Determine the value of the External money needed for next year. 2. What would be the impact on ROE and Debt Equity ratios if the company decides to cover the external money needed by raising debt?
ABC Inc. is a juice producer which has been growing steadily for the past 5 years. According to the expected market demand, the company is planning to grow its sales at 15% next year. Since the company is currently operating at full capacity, fixed assets will also grow proportional to sales, same as current assets and current liabilities. However, long-term debt and equity will not grow proportional to sales but rather management will decide upon thier next year level based on an acceptable level of debt to equity ratio as well as ROE ratio. The company has a dividend pay-out ratio of 40% which the management want to maintain in order to meet the shareholders expectations.
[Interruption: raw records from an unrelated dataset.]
* Cu5MgO8 (I-4m2, tetragonal): r2SCAN+U formation energy per atom -0.92 eV atom⁻¹
* MnFe (Pm-3m): r2SCAN largest atom-resolved magnetic moment 3.26 μ_B, μ_0M_s 0.00 T, Fermi-level spin polarization magnitude 0.00 %, energy of the lowest non-ferromagnetic order relative to the ferromagnetic state -123 meV per magnetic atom
* (11-20) TiSnCl6 surface (R-3, rhombohedral): r2SCAN+rVV10 (remark: perhaps lowered by a distortion) surface energy 0.19 J m-2
* K2MnV2O7 (P-42_1m, tetragonal), temperature: 300: Boltzmann equation in the hybrid HSE06 avg. phonon linewidth/frequency (300 K, BTE, HSE06) 9.05 %
* Cu3In (Pm-3m): r2SCAN+rVV10 formation energy per atom 0.01 eV atom⁻¹
* ZrNi2Be3 (P6/mmm, hexagonal): r2SCAN+rVV10 shear modulus of elasticity 89 GPa, E 226 GPa
* HfNb5Mo6 (P-3m1, trigonal): r2SCAN volume per atom 16.9 Å3/atom
* chalcopyrite AgInTe2, temperature: 300: HSE06 lattice thermal conductivity along the most conductive direction at 300 K from the Boltzmann transport equation with HSE06 2.40 W m-1 K-1, κL,avg (300 K, isotopically pure, BTE, HSE06) 2.34 W m-1 K-1, relative weight of the four-phonon channel in the scattering of phonons that carry heat, from HSE06-based Boltzmann transport at 300 K 26.0 %, HSE06 BTE mean free path Λ50 at 50% thermal conductivity accumulation at 300 K 181.6 nm, κL along a at 300 K (HSE06, BTE) 2.31 W m-1 K-1, lattice thermal conductivity κb at 300 K from HSE06 BTE calculations 2.31 W m-1 K-1; vs observed: thermal conductivity 0.015 W/(cm K) (chalcopyrite)
* MgZn2-type DyRe2: PBEsol resistivity of a square wire of width 8 nm at 300 K 53.2 μΩ-cm
* LiCoO2 (Fd-3m, cubic), temperature: 300: Boltzmann equation in r2SCAN directionally averaged lattice thermal conductivity κL at 300 K from the r2SCAN phonon BTE 17.36 W m-1 K-1, smallest principal value of the lattice thermal conductivity tensor at 300 K calculated with the r²SCAN functional 17.4 W m-1 K-1, ratio of κL in the most conductive direction to that in the least conductive at 300 K (Boltzmann transport, r²SCAN) 1.00, mean phonon Γ/ω at 300 K (r2SCAN BTE) 1.30 %, ratio of coherence conductivity κc to total lattice thermal conductivity κL at 300 K (BTE with the r2SCAN functional) 3.00 %; vs observed: LiCoO2 (R-3m): thermal conductivity 4 W/(m K) (polycrystal, 280 K, steady-state)
* HfZr2N4 (I-42d, tetragonal): r2SCAN calculated VBM–CBM gap 1.06 eV
* Mg2InB2 (P63/mmc): r2SCAN compression modulus 89 GPa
Computed values

CoAsO4 (C2/m, No. 12), ultrathin sheet, 1 layer; r²SCAN+D3(BJ); cleavage energy Ecl 0.34 J/m2
3R-InSe, ultrathin sheet, 1 layer; r²SCAN+D3(BJ); cleavage energy Ecl 0.25 J/m2
Na2HfI6 (R-3, No. 148), ultrathin sheet, 1 layer; PET-OMat-S+D3(BJ) (machine-learned potential); cleavage energy Ecl 0.21 J/m2
TaMoS4 (Pmma), sheet, 1 layer; r²SCAN+D3(BJ); cleavage energy Ecl 0.46 J/m2
WMo2ReSe8 (Pm), sheet, 2 layers; rVV10; cleavage energy Ecl 0.52 J/m2
PbZnTe2 (P3m1, No. 156), ultrathin sheet, 1 layer; PET-OMAD-S+D3(BJ) (machine-learned potential); cleavage energy Ecl 0.52 J/m2
Mg2NiBr6 (C2/m, No. 12), ultrathin sheet, 2 layers; PET-OMat-S+D3(BJ) (machine-learned potential); cleavage energy Ecl 0.23 J/m2
Sb2AsS2 (C2/m), sheet, 1 layer; r²SCAN+D3(BJ); cleavage energy Ecl 0.53 J/m2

Calculated properties

Compound; Symmetry; System; Functional; Result
TiWMo4Cr2C8; #42; -; vdW-DF-C09; electronic density of states near the Fermi level (within about 0.4 eV) 0.456 states/eV per atom
Pt4Ni3PdAu4Ga4; I4mm; -; GGA-PBEsol; volume 14 Å³/atom
SnSb11; P3m1; Ge substituting for Sn, 1 in 4; r²SCAN; "unit-cell parameter a 4.299 Å; lattice parameter c 23.37 Å; average of the 6 shortest interatomic distances from the doping site 3.067 Å; lattice volume change on a per-atom basis -0.465 %"
La3Al3TlSn2; #8; -; SevenNet-0 (machine-learned potential); Debye temperature (elastic) 163.8 K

Ca$_2$ZnS$_3$ [P$\bar{3}$m1] was studied in MN15-L, where its harmonic average of the effective mass of holes over crystal directions equals 0.647 m0.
DFT results

Within PBE, Cu$_2$EuLi$_2$Ge$_2$ (space group No. 166) is found to have a calculated density of 5.89 g/cm^3, a formation energy with respect to competing phases of 22 meV per atom, a cohesion energy of 3.20 eV per atom and a total DOS at the Fermi energy of 0.73 per eV per atom.
ZrTiSn (space group P63/mmc) was studied in r2SCAN, where its calculated electronic band gap equals 0.00 eV.
CuSrSeF (space group No. 129) was studied in r2SCAN+rVV10, where its calculated density equals 5.80 g/cm^3, its formation energy with respect to competing phases equals -23 meV per atom and its cohesion energy equals 4.70 eV per atom.
Within PBE, Os3Al3Si4 (space group Im-3m) is found to have an E$_{form}$ of -0.28 eV per atom.
Within r2SCAN, MoZrGe (space group No. 189) is found to have an E$_{form}$ of -0.55 eV per atom.
Within PBE, RhBiTe$_3$ (space group No. 62) is found to have a cell volume per atom of 29.1 Å^3/atom.
Lu$_5$Se$_4$ (space group No. 166) was studied in r2SCAN, where its calculated electronic band gap equals 0.00 eV.
Within r2SCAN, Ni$_2$Lu$_2$Ge (space group No. 71) is found to have an E$_{form}$ of -0.65 eV per atom.
Gd3Au4Bi4 (space group P-43m) was studied in r2SCAN, where its E$_{form}$ equals -0.62 eV per atom.
Within r2SCAN, InCuRb$_2$Cl$_6$ (space group No. 225) is found to have a magnetization M of 0.00 μ_B/atom.
Within r2SCAN, Zn$_3$Na$_2$CsAs$_3$ (space group No. 193) is found to have a magnetization M of 0.00 μ_B/atom.
ScFeLiS$_3$ (space group No. 182) (transition: Néel) was studied in r2SCAN+rVV10 fit to orders, Monte Carlo, where its T_N (fit to magnetic configurations) equals 205 K.
Within the RPA on formation and cohesion (on PBEsol's orbitals), SrB$_2$O$_4$ (space group No. 60) is found to have an atomisation energy per atom within the random phase approximation (RPA) of 6.06 eV per atom and an ACFDT-RPA formation energy of -2.91 eV per atom.
Within r2SCAN, Cu$_2$O$_5$P (space group No. 15) is found to have a maximum local magnetic moment of 0.86 μ_B, a μ_0M_s of 0.14 T and a magnitude of the spin polarization at the Fermi level of 100 %.
sulvanite Cu3NbS4 (space group P-43m) was studied in G0W0 with the Bethe-Salpeter equation (from r2SCAN) (remark: estimated for the indirect exciton, with the direct one at 2.39 eV), where its calculated G0W0+BSE optical gap equals 2.00 eV.
Within r2SCAN, YAgP$_2$Se$_6$ (space group No. 163) (non-spin-polarized) is found to have an E$_{form}$ of -0.68 eV per atom.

Below are the financial statements of ABC Inc. for the year ending Sept 2020.
Amounts in 000s | |
Sep-20 | |
Sales | 5700 |
Costs | 4200 |
Taxable Income | 1500 |
Taxes (34%) | 510 |
Net Income | 990 |
Amounts in 000s | |||
Sept-20 | Sept-20 | ||
Cash | 200 | Accounts Payable | 2000 |
Accounts Receivables | 1600 | Accrued Expenses | 200 |
Inventory | 2100 | Current Liabilities | 2200 |
Current Assets | 3900 | Long-Term Debt | 3750 |
Fixed Assets | 8100 | Equity | 6050 |
Total Assets | 12000 | Total Liabilities and Equity | 12000 |
1. Determine the value of the External money needed for next year.
2. What would be the impact on ROE and Debt Equity ratios if the company decides to cover the external money needed by raising debt?